Philadelphia Flower Show celebrates blooms of Holland



Grower Regina McKee works with tulips Wednesday in a greenhouse growing plants for the Philadelphia Flower Show at Meadowbrook Farm in Jenkintown, Pa.

PHILADELPHIA — Visitors arriving at the Philadelphia Flower Show this year will feel as if they’re stepping into the endless flower fields of Holland.

A rainbow sea of 30,000 tulips and other blooms will stretch seemingly into the horizon as a canopy of 6,000 cut and dried flowers floats overhead.

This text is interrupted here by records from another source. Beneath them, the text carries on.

Task: estimate the ML-r2SCAN+rVV10 result for BaCu2ZrSe4 (I222) (at 300 K).
Answer: isotopically pure lattice thermal conductivity 0.66 W/mK

Q: What does ML-r2SCAN+rVV10 give for ThGe2PbBr8Cl2 (P2/m) (T = 300 K)?
A: The isotopically pure lattice thermal conductivity is 0.39 W/mK.

Q: What does ML-r2SCAN give for K3GdSb2O6 (P-3m1) (T = 300 K)?
A: The isotopically pure lattice thermal conductivity is 2.16 W/mK.

Q: What does ML-r2SCAN give for Ca2Sn2Rh2PbO11 (P-1) (temperature: 300)?
A: The isotropic average of the lattice thermal conductivity tensor at 300 K without isotopic disorder (phonon Boltzmann equation, r2SCAN meta-GGA) is 3.5 W/mK.

Q: What does ML-r2SCAN give for Mg2Sc2O5 (R3m) (at 300 K)?
A: The isotopically pure lattice thermal conductivity is 16.5 W/mK.

Q: What does ML-r2SCAN give for CuN2O6 (P-31m) (T = 300 K)?
A: The isotopically pure lattice thermal conductivity is 3.8 W/mK.

Task: estimate the ML-r2SCAN result for RaZn2NiO4 (I-42m).
Answer: isotropic average of the lattice thermal conductivity tensor at 300 K without isotopic disorder (phonon Boltzmann equation, r2SCAN meta-GGA) 3.8 W/mK

Q: What does ML-r2SCAN give for PrBO3 (Cmcm) (temperature: 300)?
A: The isotropic average of the lattice thermal conductivity tensor at 300 K without isotopic disorder (phonon Boltzmann equation, r2SCAN meta-GGA) is 5.0 W/mK.

Task: estimate the ML-r2SCAN result for CuGeSi7Te12 (P1) (temperature: 300).
Answer: isotropic average of the lattice thermal conductivity tensor at 300 K without isotopic disorder (phonon Boltzmann equation, r2SCAN meta-GGA) 0.62 W/mK

Task: estimate the ML-r2SCAN result for Ho2MgTe4 (Fd-3m) (temperature: 300).
Answer: isotropic average of the lattice thermal conductivity tensor at 300 K without isotopic disorder (phonon Boltzmann equation, r2SCAN meta-GGA) 3.3 W/mK

Task: estimate the ML-r2SCAN result for Hf2GeN4 (Fddd) (T = 300 K).
Answer: isotopically pure lattice thermal conductivity 12.1 W/mK

Q: What does ML-r2SCAN+rVV10 give for HgGeTe2 (R3m) (temperature: 300)?
A: The isotropic average of the lattice thermal conductivity tensor at 300 K without isotopic disorder (phonon Boltzmann equation, r2SCAN meta-GGA) is 0.64 W/mK.

Task: estimate the ML-r2SCAN result for Sc3AlTe6 (R3) (at 300 K).
Answer: isotopically pure lattice thermal conductivity 1.68 W/mK

Task: estimate the ML-r2SCAN+rVV10 result for Be7HgPo4Te4 (C2) (T = 300 K).
Answer: isotopically pure lattice thermal conductivity 6.8 W/mK

Q: What does ML-r2SCAN+rVV10 give for AcCdAsSe (I-4m2) (temperature: 300)?
A: The isotropic average of the lattice thermal conductivity tensor at 300 K without isotopic disorder (phonon Boltzmann equation, r2SCAN meta-GGA) is 1.89 W/mK.

Task: estimate the ML-r2SCAN result for K2Na4Li3Si6Ge3 (P-1) (T = 300 K).
Answer: isotopically pure lattice thermal conductivity 0.79 W/mK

Bridges covered in Delft tiles, illuminated windmills and splashing canals will welcome them through the undulating gardens.

The festival runs March 11-19 and is billed as the largest events of its kind in the U.S. The show attracted about 255,000 people last year.

The Pennsylvania Horticultural Society’s show this year, “Holland: Flowering the World,” celebrates the beauty of the Dutch landscape and the ingenuity of the country’s green technologies.

But what’s hidden among the swaths of tulips, daffodils and hyacinths is the backstory of the blooms, which started their journey to the flower show last summer at a quaint farm and garden center nestled in the rolling hills just outside the city.

Meadowbrook Farm, in suburban Jenkintown, is operated by the horticultural society and supplies flowers and plants for many of the show’s 50 major exhibitors.

Customers contact the farm each summer with ideas for their show displays and their plant wish lists. Then workers go about raising the plants and “forcing” the flowers.

Plants need a certain amount of exposure to cold temperatures to flower, but also enough days of warmth and the proper amount of light, and those amounts vary from plant to plant.

So plants are put in a 37-degree cooler to make them feel like it’s winter, then transferred to the 68-degree greenhouse, deluded into thinking it’s spring and time to shine.

“It’s an art and a science,” said Nathan Roehrich, the garden’s head grower. “There are so many variables. It’s all about knowing your plants.”